Now depending on your skill and tools, get yourself a left twist drill bit smaller than the diameter of the bolt (you can get a set at HF but I won't speak to the quality of them). You want a left twist as that's the direction the bolt unscrews, normal drill will turn in the direction to tighten it instead. Measure the depth of the other bolt hole to know when to stop drilling. Center punch the bolt to have a dimple to start drilling. Mark the bit on the depth to stop at and start drilling slowly. You may luck out and have the bit grab onto the stub and start working it out. If you drill the length of the bolt stub and it's in there yet, then you can try the ez-out. You may want to try some heat 'around' the fitting on the manifold but not the bolt to help loosen things up. Don't go oversize on the hole you drill in case you run into issues there's still some meat let on the broken bolt to work with.
If the old bolt is sticking out above the manifold, you might be able to weld a nut onto it to turn it out.

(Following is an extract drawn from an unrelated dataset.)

First-principles data

HSE06 with spin–orbit coupling run on Cd₃TeO₆ (cadmium orthotellurate) [R3̄], negative charge carriers (e⁻) finished: Seebeck coefficient S at room temperature and doping concentration 1e+18 cm⁻³ = -320 μV/K, Seebeck coefficient S at room temperature and doping concentration 1e+19 cm⁻³ = -141 μV/K, Seebeck coefficient S at room temperature and doping concentration 1e+20 cm⁻³ = -38 μV/K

Now if you don't have any 'warm and fuzzy' feelings doing this, take it to a machine shop and let them remove it for you. It's cost a few bucks but may be cheaper in the long run than potentially damaging the intake.
Just some thoughts. Good luck.
PS if you break off a drill bit or ez-out in the hole, you've just compounded your problems trying to get it out. Be aware of that.

Steel bolt broken off in an aluminum hole.....things can go sideways in a hurry trying to get it out. I find the biggest challenge is getting the bolt prepped to drill straight so that you don't mess up the threads. You need to establish a dimple in the center for the bit to grab and not wander.
Once it's drilled you can use the easy out VERY CAREFULLY. Soak the bolt overnight with the 50-50 mix described above and then use PLENTY of heat on the aluminum before turning the easy out. They break easily if you apply too much torque. I think it's because they are made from a very hardened steel? Not sure but they are almost impossible to drill out if you break one.
I have never used a heli-coil in aluminum but that might be an option.